They settled on the imagery of a pink triangle — a motif drawn from the Nazi persecution of gay people, who forcefully put pink triangle patches on their prisoner camp uniforms — alongside the slogan “Silence = Death.” According to W Magazine, the group intentionally chose “advertisement-like language” for its campaign because, as artist Finkelstein said at the time, “advertisement, in my estimation, has become the folk language of capitalism.”
By the time the poster went to print, the collective realized the pink triangle was upside down, but they kept the design. Today, the pink triangle remains a common, if controversial, symbol of gay pride.
7. The Lafayette Baths
403-405 Lafayette St.

Songwriter brothers George (left) and Ira (right) Gershwin managed a popular gay bathhouse on Lafayette Street, now a Hertz car rental, before either of them became famous songwriters. (Hackett Archive Photos via Getty Images/Lily Lester.)
Before they became famous songwriters, Jewish brothers George and Ira Gershwin worked at their family business — a bathhouse on Lafayette Street, which was also a popular gay hangout in the 1910s.
Their father, Morris Gershwin, owned two Turkish baths — the St. Nicholas Baths uptown, and the Lafayette Baths (403-405 Lafayette St.), downtown. Both sons, (George, 18, and Ira, 20) took over management of the bath following a 1916 police raid, after which the manager died by suicide.
The Gershwin brothers, of course, are known for their contributions to the Great American Songbook, including “Of Thee I Sing,” the first musical to win a Pulitzer Prize for Drama, and the opera “Porgy and Bess.”
Today, the location is a Hertz car rental.
8. The Osborne Apartments
205 West 57th St.

Composer Leonard Bernstein wrote some of his most important musical works while living at the Osborne Apartments on 57th Street. (Santi Visalli via Getty Images/Wikimedia Commons.)
While living at the Osborne Apartments in the 1950s, Jewish conductor and composer Leonard Bernstein wrote the scores for multiple Broadway musicals, including “Candide,” and “West Side Story,” as well as the film “On the Waterfront.”
Known as “the Maestro,” Bernstein’s sexuality was kept hidden from the public.
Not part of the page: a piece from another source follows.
Simulation summary

InGa₄AsSb₄ [R3m, no. 160] ((0001) in-plane biaxial strain of -1%) was studied in DFT (PBEsol), where its cell volume per atom equals 28.2 A^3/atom. Within GFN1-xTB (tight binding), GeSi3 [P3m1] (-1.2% biaxial strain in the (0001) plane) is found to have a cell volume per atom of 22.1 A^3/atom. TaTiPd₂Si₄ [Pm, no. 6] (under an applied pressure of 10 GPa) was studied in DFT (PBE), where its cell volume per atom equals 14.3 A^3/atom. beta-LiAl (under an applied pressure of 7.5 GPa) was studied in DFT (r2SCAN), where its cell volume per atom equals 14.1 A^3/atom. Within PET-OMat-S (machine-learned potential), PdNi₃Si₄ [Pm, no. 6] ((001) in-plane biaxial strain of +3%) is found to have a cell volume per atom of 13.2 A^3/atom. Cs₂CdPbCl₆ [Fm3̄m, no. 225] was studied in PET-MAD-S 1.6 (machine-learned potential), where its cell volume per atom equals 32.6 A^3/atom. Pb₃MgSe₄ [R3̄m, no. 166] was studied in GFN1-xTB (tight binding), where its cell volume per atom equals 24.5 A^3/atom. Experiment gives AuSn (P63/mmc) a volume of 22.35 Å³/atom (diffraction). Within PBE+D3, delta-AuSn [P6₃/mmc, no. 194] is found to have a cell volume per atom of 22.9 A^3/atom. Rb₆FeNiO₅ [Cm, no. 8] was studied in PBE+U, where its cell volume per atom equals 23.2 A^3/atom. Within DFT (PBE), PdRuSi₂ [P2₁/m, no. 11] ((001) in-plane biaxial strain of +1%) is found to have a cell volume per atom of 14.4 A^3/atom. Within AM05, Sn₃HfF₁₀ [Pmmm, no. 47] is found to have a cell volume per atom of 13.3 A^3/atom. In experiments on AgAuF4 (I4/mcm), the volume is 15.12 Å³/atom (diffraction). AgAuF₄ [I4/mcm, no. 140] was studied in DFT (r2SCAN), where its cell volume per atom equals 14.6 A^3/atom.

Bernstein married Felicia Montealegre in 1951, and the couple had three children together. (Their relationship is dramatized in the 2024 film “Maestro.”) But throughout their marriage, and in the years after, he continued having relationships with men.
As it happens, Bernstein isn’t the only iconic queer Jewish resident of the Osborne Apartments. Famously curmudgeonly writer Fran Lebowitz, lived in the building from 1984 until about 2010; she told Architectural Digest “it’s one of the most beautiful buildings in New York.”
The Osborne remains a residential building, and its location on 57th Street places it on what is now known as “Billionaires’ Row.”